The more radical solution is to eradicate the entire, rotten infrastructure of public schooling, severing the ties between local governments, property taxes, and education — freeing up more money to be used for educational purposes, and setting the poor free from the arbitrary and oppressive school district boundaries that are part-and-parcel to the government system. When the entire system is broken, and even the proposed solution mirrors another system which is also demonstrably broken, the proper course of action is to allow a new system (or systems) to take its place.

A free-market is the superior means of providing all goods and services, at the lowest cost and highest quality, to all — wealthy and poor, alike.

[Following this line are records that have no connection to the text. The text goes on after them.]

{"compound": "ZrF4 (bulk)", "space_group": "C2/c", "system": "etch reaction ZrF4(s) + 2 CH4(g) → ZrF2(CH3)2(g) + 2 HF(g)", "method": "ωB97M-V//r²SCAN+rVV10", "remark": "only r2SCAN+rVV10 has a lab check's verdict", "overall energy of reaction per atom etched [eV]": 7.38}
{"compound": "a single Mo adatom on one layer of pseudomorphic Mo on Ru(0001)", "method": "transition-state theory on r²SCAN+rVV10", "remark": "not checked against measurements; the added element's arrangement is assumed", "rate constant k_hop(25 °C) per path, easiest direction [s⁻¹]": 1.8e+07, "rate constant k_hop(100 °C) per path, easiest direction [s⁻¹]": 2e+08, "rate constant k_hop(250 °C) per path, easiest direction [s⁻¹]": 3e+09, "rate constant k_hop(400 °C) per path, easiest direction [s⁻¹]": 1.4e+10}
{"compound": "gaseous BCl3⁺", "system": "doublet, cation of: boron trichloride", "method": "ωB97X-D3(BJ)", "charge on the B atom from Hirshfeld population analysis (HPA) [e]": 0.24, "minimum Hirshfeld atomic charge q(Cl) [e]": 0.15, "maximum Hirshfeld partial charge among the Cl atoms [e]": 0.31, "Hirshfeld atomic spin population of boron": 0.02, "least positive Hirshfeld spin population of any chlorine atom": 0.00, "highest Hirshfeld atomic spin density on any Cl atom": 0.49}
{"compound": "reaction Al(N(CH3)2)2(EtCp)* → Al(N(CH3)2)2* + (EtCp)* on Al/Ni-terminated NiAl(110)", "method": "optB88-vdW//rev-vdW-DF2", "remark": "this method puts whole depositions too far uphill", "surface reaction energy ΔE, each adsorbate in its own cell [eV]": 0.27}
{"compound": "aqueous-phase scission of the germanium–oxygen bond in Ge(OH)3-OGe(OH)3 (a molecular model for GeO2) by the H2PO4⁻ ion", "system": "3 additional explicit water molecules, 1 M etchant, associative mechanism", "method": "r²SCAN-D4/SMD//B3LYP-D4", "remark": "this method missed its lab check; the change with temperature is unreliable", "log10 k (Eyring, per bond, k in s⁻¹, 80 °C, 1 M etchant)": 7.8, "log10 k (Eyring, per bond, k in s⁻¹, 160 °C, 1 M etchant)": 8.2}
{"compound": "process e⁻ + Al(SH)2 → Al(SH)⁻ + SH (DEA, gas phase)", "method": "B2GP-PLYP-D3(BJ)//ωB97X-D3(BJ)", "remark": "not checked against measurements", "reaction threshold energy from thermochemistry at 0 K [eV]": 2.03}
{"compound": "TiN(111) with a full monolayer of O at the next-layer N lattice sites and 1/3 ML H bonded to O", "system": "full inhibitor layer of trimethoxy(propyl)silane (bound by Si(nPr)(OMe)3 + H* → SiC5H13O2* + CH4O), supercell area 1.62 nm², surface density 1.8 molecules per nm²", "method": "rev-vdW-DF2//r²SCAN+rVV10", "remark": "r2SCAN+rVV10 missed its lab check on layers' densities and losses", "average ΔE of reaction per molecule [eV]": -0.74, "ΔEr of re-attaching the weakest-held molecule [eV]": -0.63}
{"compound": "CH4 adsorbate on Si(111) with a complete Si–H termination layer", "system": "intact molecule, surface coverage 0.87 nm^-2", "method": "RPA+rSE@PBEsol//r²SCAN+rVV10", "remark": "not checked against measurements", "adsorption energy (negative if bound) [eV]": -0.08}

Posted in: American Politics, Democracy is Great!, Seen and Unseen, Subsidize This!

Comments

2 Comments so far

  1. Joe McHugh January 28, 2008 7:22 pm

    “eradicate the entire, rotten infrastructure of public schooling, severing the ties between local governments, property taxes, and education”

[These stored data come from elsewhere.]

Simulation summary

Au₂Bi₂YEuCeCaO₁₂ [#1] by PBEsol -> mass density 8.34 g/cm³, energy relative to the most stable decomposition products 54 meV/atom, N(EF) 0.37 per eV per atom
RuCu₅O₄ [#47] by r²SCAN -> mass density 5.01 g/cm³, energy relative to the most stable decomposition products 247 meV/atom, crystal binding energy relative to isolated atoms 4.13 eV per atom, N(EF) 0.20 per eV per atom
NbCuO₃ [#161] by r2SCAN+U+rVV10 -> mass density 6.14 g/cm³, energy relative to the most stable decomposition products 48 meV/atom
Zr₂CI₂ [#166] by rev-vdW-DF2 -> mass density 6.51 g/cm³, energy relative to the most stable decomposition products -9 meV/atom, N(EF) 0.17 per eV per atom
CuRuFeMnTi₂ [#129] by r²SCAN -> mass density 7.59 g/cm³, energy relative to the most stable decomposition products 32 meV/atom, crystal binding energy relative to isolated atoms 4.94 eV per atom, N(EF) 0.42 per eV per atom
GeSi₂N₄ [#11] by r2SCAN+rVV10 -> mass density 4.00 g/cm³, crystal binding energy relative to isolated atoms 5.66 eV per atom
CrMnAsF [Pmmn] by r2SCAN+rVV10 -> mass density 5.83 g/cm³, energy relative to the most stable decomposition products 108 meV/atom, crystal binding energy relative to isolated atoms 4.00 eV per atom, N(EF) 0.30 per eV per atom
TaGa₂Se₅ [#1] by r2SCAN+rVV10 -> mass density 6.20 g/cm³, energy relative to the most stable decomposition products 40 meV/atom, crystal binding energy relative to isolated atoms 4.23 eV per atom, N(EF) 0.13 per eV per atom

    Two separate issues here: systemic and funding. To change the system radically, we don’t need a radical change, just a basic one: force public schools to compete with their private/charter school counterpart, ie vouchers.

    To level the playing field and provide equal opportunity to all students in a given state (I’m in MI), funding should be appropriated at the state rather than local level.

    Other than that, I agree, gov’t subsidies invariably drive up costs.

  2. Francois Tremblay January 29, 2008 2:15 pm

    I got an even better idea: give all the public schools back to their teachers and employees in a self-management program. No more government, no more problems. If they still want to be public institutions, they can do that. If they want to be private, they can do that too.